Monrovia — Nineteen-year-old Emmanuel Tuloe's act of honesty - returning US$50,000 he found along the road side to the rightful owner - has landed him a golden opportunity - a meeting with President George Weah, scholarship that covers his current 7th grade tuition up to master level and US$10,000.
The President also awarded Tuloe, a motorcyclist in Nimba County, two motorbikes. He will serve as an anti-corruption ambassador and earn a monthly salary.
Tuloe was escorted to President Weah by the leadership of the Nimba County legislative caucus on Monday upon the President's request.
According to President Weah, he was marveled by the 19-year-old's sincerity, especially in a dwindling economy.

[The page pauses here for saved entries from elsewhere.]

CaRu2GeP in Fmm2 / PET-MAD-S 1.6 (machine-learned potential) / maximum zone-centre phonon frequency ω_max of the modelled cell 364.9 cm⁻¹
NaHgBiBr3Cl3 in No. 1 / MACE-MPA-0 (machine-learned potential) / min. optical phonon freq. at Γ (imag. as negative) 21.88 cm⁻¹
YScGe2O7 in No. 5, (001) biaxial strain, ε = -1.6% / PBEsol / min. optical phonon freq. at Γ (imag. as negative) 55.70 cm⁻¹
gamma-GaSe in R3m / LDA (remark: doubtful: it includes the strain energy of another functional's geometry) / ΔE relative to P63/mmc -0.49 meV atom⁻¹
SiS2 in No. 33, (001) biaxial strain, ε = +1.5% / HSE06 / mean atomic volume 23.1 Å³ per atom; vs experimental value: unstrained SiS2 (I-42d): volume 21.34 Å³/atom (diffraction)
Ga3BN3P in No. 156 / r2SCAN / calculated min. direct gap 0.706 eV
In4NAs3 in No. 38, (001) biaxial strain, ε = -1.5% / r2SCAN / d_max from As to its first coordination shell 2.687 angstrom / lattice strain perpendicular to the (001) planes 1.815 %
MgAgZn in P-6m2 / vdW-DF3-opt2 / heat of formation -0.15 eV per atom
Sc3SeS2 in No. 71 / AM05 / mean atomic volume 18.0 Å³ per atom
Ru3Zn in No. 47 / PBEsol (remark: without LO-TO splitting) / maximum zone-center phonon frequency (no LO-TO splitting) 257 cm⁻¹
Bi2SSeTe in P21/m / r2SCAN+D3(BJ) / heat of formation -0.39 eV per atom
HfZr4TiN6 in No. 99 / PBEsol / mean atomic volume 11.4 Å³ per atom
LaRhGa3 in No. 107, lattice fixed to that of LaRhSi3 / r2SCAN / mean nearest-neighbour distance 2.551 angstrom / average Ga-site bond length (first coordination sphere) 2.508 angstrom
SrZnO2 in No. 166 / vdW-DF2 / electron effective mass 0.26 m0
LaAu2ZnGa2 in No. 164 / r2SCAN+D3(BJ) / mean atomic volume 19.7 Å³ per atom
BaMg2SeS2 in No. 71, -1.5% [001] uniaxial strain / HSE06 / calculated bandgap 2.72 eV
BSi2Sb in No. 122 / HSE06 (remark: doubtful: it includes the strain energy of another functional's geometry) / heat of formation 0.12 eV per atom
Cu4Hg2SiGeS8 in Pm / BEEF-vdW / hole eff. mass (directional harmonic avg.) 0.397 m0
V2Ta in No. 164 / PBEsol / ρ_0λ within the basal plane 4.989 10⁻¹⁶ Ω m² / ρ × λ parallel to the c axis 4.342 10⁻¹⁶ Ω m²
CsNaMg2As2 in No. 99 / LDA / bulk modulus B_0 24 GPa
Li4CuNBrCl in Imm2 / HISS / electron effective mass 0.48 m0
VNO in No. 14 / MS0 / calculated bandgap 0.84 eV
TiCuAl2 in No. 123, lattice fixed to that of ScCuAl2 / r2SCAN / mean nearest-neighbour distance 2.826 angstrom / avg. NN distance at the Ti site (12 neighbors) 2.836 angstrom
LiPbSeI in No. 160 / PBEsol / elastic tensor component C13 20.71 GPa / elastic tensor component C33 48.07 GPa / elastic tensor component C44 17.33 GPa / polycrystalline Poisson's ratio ν (Hill average) 0.283 / polycrystalline P-wave velocity 2.837 km/s / polycrystalline transverse sound velocity 1.559 km/s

"This is a young man who could not afford to go to school but he found US$50,000; US$50,000 could take him to school but he decided to give it back. It doesn't matter his condition he decided to be honest so we, too, have to be honest with him," Pres. Weah said.
Pres. Weah: "I am made to understand that you are in the 7th grade with no money to continue your education; that you have no means of income except to occasionally borrow a motorbike from one of your friends when he is off-duty in order to earn a few dollars to sustain yourself".
"You are a Champion, Emmanuel, and we are all very proud of you. Although it is often said that virtue is its own reward, I believe that you should be additionally rewarded for this virtuous act, which brought miraculous rescue and relief to a hardworking businesswoman."
President Weah admonished other well-meaning Liberians to not only emulate Tuloe, but to also award him for "making Liberia proud".
Speaking to reporters after the meeting with the President, emotional Tuloe said upon returning the money, his friends began to bully him and called him "stupid". He said, some said he is going to be poor forever.
"Since my decision, when I have a breakdown on the highway and some of my rider friends see me, they don't help; they say I acted stupid to find and return money. I should let the money help me," he said.
"My parents thought me not to steal and return what does not belong to me," he said. He added that, "What if I had not returned that money, who knows what would have happened to me."
He expressed gratitude to Pres. Weah for the gesture.
The 19-year-old school dropout last Tuesday while driving his motorcycle on a highway saw a bunch of money wrapped in a plastic bag that had dropped unnoticed.
When he saw the money on Tuesday, he said "I was afraid because it was plenty; and so I brought it home and gave it to my aunty to keep until the owner could ask for it."
That day, Musu Yancy, the businesswoman who had lost the money, went on the radio "crying for her money and appealing to anyone finding it," he said. So he took it to her.